Environmental Protection Agency

The Environmental Protection Agency (EPA) is an agency of the United States federal government, charged with protecting human health and the environment. It was created in 1970 by executive order of President Richard Nixon. While it is not a Cabinet department, its administrator is nominally accorded cabinet rank. With headquarters in Washington, D.C., the EPA employs some 15,000 workers across ten regional offices.
Throughout the 1960s, the American public began to express concern that human activity was negatively affecting the environment. In response, Congress passed the National Environmental Policy Act of 1969, declaring that it was federal policy to protect the environment. President Nixon later created the EPA, reorganizing several federal agencies to consolidate the government's environmental actions.
In the 1970s, the Environmental Protection Agency was largely responsible for the enforcement of the Safe Drinking Water Act of 1974 and the Clean Water Act of 1977. Under the Clean Air Act, in 2011 the EPA began regulating greenhouse gases in the United States. Consumers of major appliances may be aware of the Energy Star program, launched in 1992 in order to foster energy efficiency.

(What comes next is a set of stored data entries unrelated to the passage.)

Computed values

Σ5 CSL boundary in Mo with a (310) boundary plane by r2SCAN (VASP, on a learned potential's structure, cutoff ev: 450, mesh ang: 45, semicore: True) -> grain-boundary energy γGB 1.85 J/m²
Crystal	Space group	System	Theory	Remark	Result
Pd₂TaP₂	P3̄m1	-	r²SCAN+rVV10	-	density of states N(E) averaged over approximately EF ± 0.2 eV 0.450 states/eV per atom
In₂C	P6₃/mmc	-	WC	-	density of states N(E) averaged over approximately EF ± 0.2 eV 0.111 states/eV per atom
FeZr₂Ge	P2₁/m	-	r²SCAN+rVV10	-	density of states N(E) averaged over approximately EF ± 0.2 eV 0.621 states/eV per atom
Al₂Pd	Fm3̄m	-	r²SCAN+SOC	-	density of states N(E) averaged over approximately EF ± 0.2 eV 0.367 states/eV per atom; avg. Fermi velocity vF 11.04 10⁵ m/s
Al₂MnCr₃	P4mm	on the lattice of Cr3MnGa2	rSCAN	-	density of states N(E) averaged over approximately EF ± 0.2 eV 0.644 states/eV per atom
AlNb₂TiC₃	R3m	-	OFR2	-	density of states N(E) averaged over approximately EF ± 0.2 eV 0.639 states/eV per atom
CaSn4	I4/mmm	-	PBEsol	-	density of states N(E) averaged over approximately EF ± 0.2 eV 0.576 states/eV per atom; orientationally averaged unscreened plasma frequency 5.041 eV; ωp (basal plane) 4.324 eV; c-axis Drude plasma frequency 6.231 eV; direction-averaged ρλ 14.69 10⁻¹⁶ Ω m²; product of resistivity and electron mean free path in the ab plane 18.18 10⁻¹⁶ Ω m²
AlGa₃Ca	I4mm	on the lattice of BaGa3Al	r²SCAN+rVV10+SOC	-	density of states N(E) averaged over approximately EF ± 0.2 eV 0.255 states/eV per atom
LiIrNb	P6̄2m	on the lattice of NbIrZn	MS2	doubtful	density of states N(E) averaged over approximately EF ± 0.2 eV 0.804 states/eV per atom
NiPd₄	I4/mmm	+1% uniaxial strain along [110]	PBEsol	-	density of states N(E) averaged over approximately EF ± 0.2 eV 1.634 states/eV per atom; near-EF spin polarization -40.61 %; highest spin magnetic moment among all atomic sites 0.918 μB; energy difference ΔE with respect to the unstrained lattice 0.595 meV/atom; uniaxial stress (tension positive) 1.279 GPa
CoSc₂	I4/mcm	on the lattice of Nb2Co	HSE06	-	density of states N(E) averaged over approximately EF ± 0.2 eV 0.664 states/eV per atom
InPd₂Au	P4/mmm	-	PBEsol	-	density of states N(E) averaged over approximately EF ± 0.2 eV 0.178 states/eV per atom; avg. Fermi velocity vF 6.397 10⁵ m/s; GH 63.00 GPa; Young's modulus (Voigt–Reuss–Hill average) 168.0 GPa; single-crystal elastic constant C11 232.4 GPa; single-crystal elastic constant C12 123.2 GPa
VGeP	P4/nmm	-	N12	-	density of states N(E) averaged over approximately EF ± 0.2 eV 0.281 states/eV per atom
CaCu4As2	R-3m	+2.25% shear strain between [0001] and [1-100]	PBEsol	-	density of states N(E) averaged over approximately EF ± 0.2 eV 0.221 states/eV per atom; energy difference ΔE with respect to the unstrained lattice 0.653 meV/atom; shear stress σs 0.584 GPa
TaMgN₂	I4₁/amd	-	LDA (VWN)	-	density of states N(E) averaged over approximately EF ± 0.2 eV 0.217 states/eV per atom
GaPd₂Si	P4/mmm	-	MS2	-	density of states N(E) averaged over approximately EF ± 0.2 eV 0.302 states/eV per atom; avg. Fermi velocity vF 8.273 10⁵ m/s
Sr2RuCuSi2	P-4m2	-	r²SCAN+rVV10	-	density of states N(E) averaged over approximately EF ± 0.2 eV 0.493 states/eV per atom
Co₃HoB₂	P6/mmm	+3% uniaxial strain along [11-20], other dimensions held	HSE06	doubtful	density of states N(E) averaged over approximately EF ± 0.2 eV 0.179 states/eV per atom; near-EF spin polarization 9.44 %
CaZrIr2Al	I-4m2	-	PBEsol	-	density of states N(E) averaged over approximately EF ± 0.2 eV 0.502 states/eV per atom; GH 34.30 GPa; Young's modulus (Voigt–Reuss–Hill average) 94.46 GPa; single-crystal elastic constant C11 149.2 GPa; single-crystal elastic constant C12 107.6 GPa; single-crystal elastic constant C13 109.4 GPa
TaHfNbC₃	Imm2	-	PBEsol	-	density of states N(E) averaged over approximately EF ± 0.2 eV 0.294 states/eV per atom; GH 221.1 GPa; Young's modulus (Voigt–Reuss–Hill average) 534.1 GPa; orientationally averaged unscreened plasma frequency 6.296 eV; direction-averaged ρλ 9.765 10⁻¹⁶ Ω m²; Poisson's ratio νH in the Hill approximation 0.208
NbPdZn2	P4/mmm	-	PBEsol	doubtful: it relaxed to a cell whose proportions differ from the given one's by over 8%	density of states N(E) averaged over approximately EF ± 0.2 eV 0.401 states/eV per atom; avg. Fermi velocity vF 4.986 10⁵ m/s; GH 52.43 GPa; Young's modulus (Voigt–Reuss–Hill average) 142.0 GPa; single-crystal elastic constant C11 243.4 GPa; single-crystal elastic constant C12 100.2 GPa
Cu₂GeTe₃ (copper germanium telluride)	Imm2	-0.75% uniaxial strain along [001]	optB86b-vdW	-	density of states N(E) averaged over approximately EF ± 0.2 eV 0.182 states/eV per atom
AgPdY₂	P4/mmm	-	optPBE-vdW	-	density of states N(E) averaged over approximately EF ± 0.2 eV 0.804 states/eV per atom; GH 29.07 GPa; Young's modulus (Voigt–Reuss–Hill average) 77.48 GPa; single-crystal elastic constant C11 117.8 GPa; single-crystal elastic constant C12 57.09 GPa; single-crystal elastic constant C13 60.47 GPa
MoTaN₂	Pmn2₁	-	r²SCAN	-	density of states N(E) averaged over approximately EF ± 0.2 eV 0.502 states/eV per atom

The history of the EPA has not been without controversy. In 2007, then-administrator Stephen L. Johnson approved a document stating that climate change was threatening public welfare. The administration of George W. Bush asked him to rescind the document, which he did, issuing a revised draft. Associate Deputy Administrator Jason Burnett resigned in protest to this political pressuring of the Environmental Protection Agency.